» **What you have to do**: According to the text on relational operators and membership tests, when do two nonnull arrays have matching components?

» **Text for analysis**:
++++++++++
Implementation Requirements

32.1/1
  For all nonlimited types declared in language-defined packages, the "=" and "/=" operators of the type shall behave as if they were the predefined equality operators for the purposes of the equality of composite types and generic formal types.
NOTES
33/2
This paragraph was deleted.
34
14  If a composite type has components that depend on discriminants, two values of this type have matching components if and only if their discriminants are equal. Two nonnull arrays have matching components if and only if the length of each dimension is the same for both. 

Examples

35
Examples of expressions involving relational operators and membership tests: 
36
X /= Y
37
"" < "A" and "A" < "Aa"     --  True
"Aa" < "B" and "A" < "A  "  --  True
38/3
My_Car = null               -- True if My_Car has been set to null (see 3.10.1)
My_Car = Your_Car           -- True if we both share the same car
My_Car.all = Your_Car.all   -- True if the two cars are identical
39/3
not in 1 .. 10            -- range membership test
Today in Mon .. Fri         -- range membership test
Today in Weekday            -- subtype membership test (see 3.5.1)
Card in Clubs | Spades      -- list membership test (see 3.5.1)
Archive in Disk_Unit        -- subtype membership test (see 3.8.1)
++++++++++
» **Record extracts**:
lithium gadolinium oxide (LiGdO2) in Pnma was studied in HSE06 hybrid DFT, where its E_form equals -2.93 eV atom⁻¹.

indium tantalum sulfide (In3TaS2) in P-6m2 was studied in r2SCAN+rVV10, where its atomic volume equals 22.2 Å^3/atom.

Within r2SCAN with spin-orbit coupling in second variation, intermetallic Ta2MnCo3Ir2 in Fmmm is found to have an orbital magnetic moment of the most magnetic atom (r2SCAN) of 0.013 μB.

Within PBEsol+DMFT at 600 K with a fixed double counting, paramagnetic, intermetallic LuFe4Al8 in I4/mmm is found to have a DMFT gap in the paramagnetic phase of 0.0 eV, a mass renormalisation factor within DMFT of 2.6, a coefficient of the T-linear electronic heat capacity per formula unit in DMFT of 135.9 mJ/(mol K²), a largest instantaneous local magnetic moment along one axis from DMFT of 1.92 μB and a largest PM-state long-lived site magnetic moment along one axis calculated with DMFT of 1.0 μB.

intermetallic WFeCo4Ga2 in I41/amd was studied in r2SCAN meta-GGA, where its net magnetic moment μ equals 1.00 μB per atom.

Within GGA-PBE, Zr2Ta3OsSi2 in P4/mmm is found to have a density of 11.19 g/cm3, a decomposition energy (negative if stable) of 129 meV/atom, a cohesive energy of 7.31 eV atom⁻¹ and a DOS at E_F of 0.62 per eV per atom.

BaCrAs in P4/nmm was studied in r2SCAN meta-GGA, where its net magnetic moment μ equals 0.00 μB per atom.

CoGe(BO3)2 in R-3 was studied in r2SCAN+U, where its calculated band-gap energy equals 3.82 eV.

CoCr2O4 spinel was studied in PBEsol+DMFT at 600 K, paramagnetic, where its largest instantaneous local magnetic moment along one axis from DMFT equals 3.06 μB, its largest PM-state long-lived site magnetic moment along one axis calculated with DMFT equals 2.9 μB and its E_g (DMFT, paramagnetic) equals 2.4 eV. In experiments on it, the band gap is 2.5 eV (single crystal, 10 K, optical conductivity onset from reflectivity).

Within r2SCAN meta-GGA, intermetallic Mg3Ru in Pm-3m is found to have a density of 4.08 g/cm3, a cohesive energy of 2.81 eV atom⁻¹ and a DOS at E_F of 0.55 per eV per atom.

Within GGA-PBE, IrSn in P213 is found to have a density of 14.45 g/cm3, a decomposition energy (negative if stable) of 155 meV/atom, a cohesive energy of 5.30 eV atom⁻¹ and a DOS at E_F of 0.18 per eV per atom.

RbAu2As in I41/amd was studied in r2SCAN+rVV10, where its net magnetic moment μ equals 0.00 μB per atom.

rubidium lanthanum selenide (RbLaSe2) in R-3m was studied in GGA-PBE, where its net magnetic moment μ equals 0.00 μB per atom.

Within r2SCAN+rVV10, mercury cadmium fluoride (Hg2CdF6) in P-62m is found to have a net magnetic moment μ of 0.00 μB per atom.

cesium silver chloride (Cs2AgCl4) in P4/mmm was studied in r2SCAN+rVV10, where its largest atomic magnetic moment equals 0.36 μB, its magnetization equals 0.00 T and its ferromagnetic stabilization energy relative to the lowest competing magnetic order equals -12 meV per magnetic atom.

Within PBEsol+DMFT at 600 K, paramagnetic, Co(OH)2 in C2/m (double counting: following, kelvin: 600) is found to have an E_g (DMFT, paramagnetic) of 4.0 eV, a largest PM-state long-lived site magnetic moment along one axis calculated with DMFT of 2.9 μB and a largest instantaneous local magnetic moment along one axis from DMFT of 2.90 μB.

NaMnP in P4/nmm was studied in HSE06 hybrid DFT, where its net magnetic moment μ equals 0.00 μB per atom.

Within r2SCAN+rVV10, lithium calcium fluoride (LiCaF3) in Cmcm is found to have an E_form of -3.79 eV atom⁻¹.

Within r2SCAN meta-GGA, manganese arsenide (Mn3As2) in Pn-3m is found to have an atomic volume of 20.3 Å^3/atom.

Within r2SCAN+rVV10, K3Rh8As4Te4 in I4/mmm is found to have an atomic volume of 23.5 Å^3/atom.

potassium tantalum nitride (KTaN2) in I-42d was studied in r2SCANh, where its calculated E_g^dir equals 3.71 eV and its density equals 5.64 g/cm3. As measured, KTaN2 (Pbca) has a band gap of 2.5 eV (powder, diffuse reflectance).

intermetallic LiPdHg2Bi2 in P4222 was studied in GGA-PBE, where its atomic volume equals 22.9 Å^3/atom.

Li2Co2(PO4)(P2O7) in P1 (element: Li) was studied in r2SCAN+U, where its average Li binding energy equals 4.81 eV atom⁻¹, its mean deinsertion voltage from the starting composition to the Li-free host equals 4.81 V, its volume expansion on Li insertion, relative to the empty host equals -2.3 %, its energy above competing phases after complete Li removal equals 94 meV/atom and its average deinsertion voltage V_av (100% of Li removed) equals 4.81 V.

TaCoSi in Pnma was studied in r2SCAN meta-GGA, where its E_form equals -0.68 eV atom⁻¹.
++++++++++
» **Response to this task**: If and only if the length of each dimension is the same for both.